_Text passage_
• • • • • • •

Further, the legislature explicitly rejected:

  • The Ninth Circuit’s opinion in Brooks v. City of San Mateo, 229 F.3d 917 (2000), which may no longer be used in determining whether conduct is sufficiently severe or pervasive to constitute unlawful harassment, because “[a] single incident of harassing conduct is sufficient to create a triable issue regarding the existence of a hostile work environment if the harassing conduct has unreasonably interfered with the plaintiff’s work performance or created an intimidating, hostile, or offensive working environment.”
  • Reliance on Kelley v. Conco Companies, 196 Cal.App.4th 191 (2011), to support different standards for hostile work environment harassment depending on the type of workplace. The legislature reasoned “[i]t is irrelevant that a particular occupation may have been characterized by a greater frequency of sexually related commentary or conduct in the past. In determining whether or not a hostile environment existed, courts should only consider the nature of the workplace when engaging in or witnessing prurient conduct and commentary is integral to the performance of the job duties.”

California Limits Sex Harassment Settlement Agreement Confidentiality Provisions.

SB 820, also signed into law on the last day of Governor Brown’s bill-signing period, will prohibit and render void provisions in settlement agreements entered into on or after January 1, 2019, that prevent disclosure of factual information related to civil or administrative complaints of sexual assault, sexual harassment, and workplace harassment or discrimination based on sex. The law does not apply to provisions that: (1) protect the claimant’s identity at the claimant’s request, provided the defendant is not a government agency or public official; or (2) prohibit disclosure of settlement payment amounts.

California Will Require Women on Corporate Boards of Directors

Under SB 826, also signed into law on September 30, 2018, a publicly held corporation with principal executive offices in California must have a representative number of women on its board of directors. Specifically, by the end of 2019, covered corporations must have at least one women on their boards. By the close of 2021, the law will require at least two women on boards with five directors and at least three women on boards with at six or more directors. Companies that don’t comply face a $100,000 fine for the first violation. In signing the bill, Governor Brown reasoned that “recent events in Washington, D.C. — and beyond — make it crystal clear that many are not getting the message. … Given all the special privileges that corporations have enjoyed for so long, it’s high time corporate boards include the people who constitute more than half of all ‘persons’ in America.” The bill is the first of its kind.

California Expands the 1-Hour Digital Exhibition Exemption from Regulations Governing Minors In Entertainment

AB-2388, signed into law on September 5, 2018, expands the exemption from California’s Labor Code provisions governing employment of minors in the entertainment industry for certain limited performances to include “digital exhibitions.” Specifically, Labor Code Section 1310(c) now exempts from that chapter and Chapter 3 radio or television broadcasting or digital exhibitions where:

  • The minor does not receive compensation (directly or indirectly);
  • The engagement is limited to a single appearance lasting not more than one hour; and
  • No admission is not charged.

• • • • • • •

_Work instruction_
Please list every bill that the text on California employment legislation identifies by number, in order of appearance.

_Data below_
• • • • • • •

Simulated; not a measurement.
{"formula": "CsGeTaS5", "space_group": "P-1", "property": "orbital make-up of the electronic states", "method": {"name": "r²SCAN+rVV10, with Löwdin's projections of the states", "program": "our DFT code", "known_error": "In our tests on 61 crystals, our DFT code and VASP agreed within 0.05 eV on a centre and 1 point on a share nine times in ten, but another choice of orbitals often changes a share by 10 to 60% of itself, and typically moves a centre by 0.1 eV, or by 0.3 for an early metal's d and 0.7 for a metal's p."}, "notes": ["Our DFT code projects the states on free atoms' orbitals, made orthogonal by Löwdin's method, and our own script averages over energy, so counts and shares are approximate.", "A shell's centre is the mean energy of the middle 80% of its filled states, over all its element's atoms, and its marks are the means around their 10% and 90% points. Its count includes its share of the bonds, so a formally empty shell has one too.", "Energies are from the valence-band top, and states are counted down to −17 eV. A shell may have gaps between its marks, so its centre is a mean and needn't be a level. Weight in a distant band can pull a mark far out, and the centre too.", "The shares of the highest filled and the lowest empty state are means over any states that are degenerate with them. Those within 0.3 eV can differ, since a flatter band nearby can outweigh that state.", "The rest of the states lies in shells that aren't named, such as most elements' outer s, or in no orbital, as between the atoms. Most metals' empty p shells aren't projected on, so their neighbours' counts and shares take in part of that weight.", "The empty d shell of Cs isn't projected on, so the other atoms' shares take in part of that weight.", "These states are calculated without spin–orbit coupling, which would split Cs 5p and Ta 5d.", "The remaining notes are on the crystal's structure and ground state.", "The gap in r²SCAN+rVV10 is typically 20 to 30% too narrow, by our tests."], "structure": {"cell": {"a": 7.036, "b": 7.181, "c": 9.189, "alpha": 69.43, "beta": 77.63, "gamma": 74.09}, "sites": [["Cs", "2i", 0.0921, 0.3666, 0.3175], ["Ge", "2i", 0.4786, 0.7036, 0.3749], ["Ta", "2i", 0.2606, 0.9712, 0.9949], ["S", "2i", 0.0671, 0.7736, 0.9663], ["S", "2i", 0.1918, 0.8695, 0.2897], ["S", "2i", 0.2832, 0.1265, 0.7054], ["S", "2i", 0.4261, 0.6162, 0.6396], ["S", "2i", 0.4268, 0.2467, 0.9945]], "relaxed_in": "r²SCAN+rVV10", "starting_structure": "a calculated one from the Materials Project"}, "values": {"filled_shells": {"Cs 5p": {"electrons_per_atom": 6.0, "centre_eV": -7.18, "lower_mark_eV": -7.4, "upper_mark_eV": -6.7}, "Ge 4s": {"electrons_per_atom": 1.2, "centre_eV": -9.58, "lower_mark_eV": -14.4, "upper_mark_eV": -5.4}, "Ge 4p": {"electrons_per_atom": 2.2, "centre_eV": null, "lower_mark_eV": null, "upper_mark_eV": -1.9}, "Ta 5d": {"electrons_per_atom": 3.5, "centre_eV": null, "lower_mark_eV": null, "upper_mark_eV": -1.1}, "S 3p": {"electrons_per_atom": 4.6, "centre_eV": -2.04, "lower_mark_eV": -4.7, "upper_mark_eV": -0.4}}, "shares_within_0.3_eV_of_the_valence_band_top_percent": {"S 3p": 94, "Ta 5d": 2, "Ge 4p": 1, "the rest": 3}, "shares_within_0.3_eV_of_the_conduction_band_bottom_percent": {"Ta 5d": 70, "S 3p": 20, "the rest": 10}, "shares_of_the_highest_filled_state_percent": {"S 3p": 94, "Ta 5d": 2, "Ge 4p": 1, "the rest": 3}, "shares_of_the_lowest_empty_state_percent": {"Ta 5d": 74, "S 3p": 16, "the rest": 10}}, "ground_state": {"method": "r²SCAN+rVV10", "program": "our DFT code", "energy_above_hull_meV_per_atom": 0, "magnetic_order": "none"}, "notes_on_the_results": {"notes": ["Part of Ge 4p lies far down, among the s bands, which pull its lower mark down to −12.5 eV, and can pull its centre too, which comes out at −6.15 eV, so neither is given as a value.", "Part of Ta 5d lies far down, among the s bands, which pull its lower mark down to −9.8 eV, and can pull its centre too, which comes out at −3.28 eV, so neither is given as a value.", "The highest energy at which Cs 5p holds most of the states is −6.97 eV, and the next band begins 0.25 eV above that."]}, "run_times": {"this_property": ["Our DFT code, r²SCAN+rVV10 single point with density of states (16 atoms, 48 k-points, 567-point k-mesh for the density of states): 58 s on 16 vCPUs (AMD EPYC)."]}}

• • • • • • •

_Response area_
SB 820
SB 826
AB-2388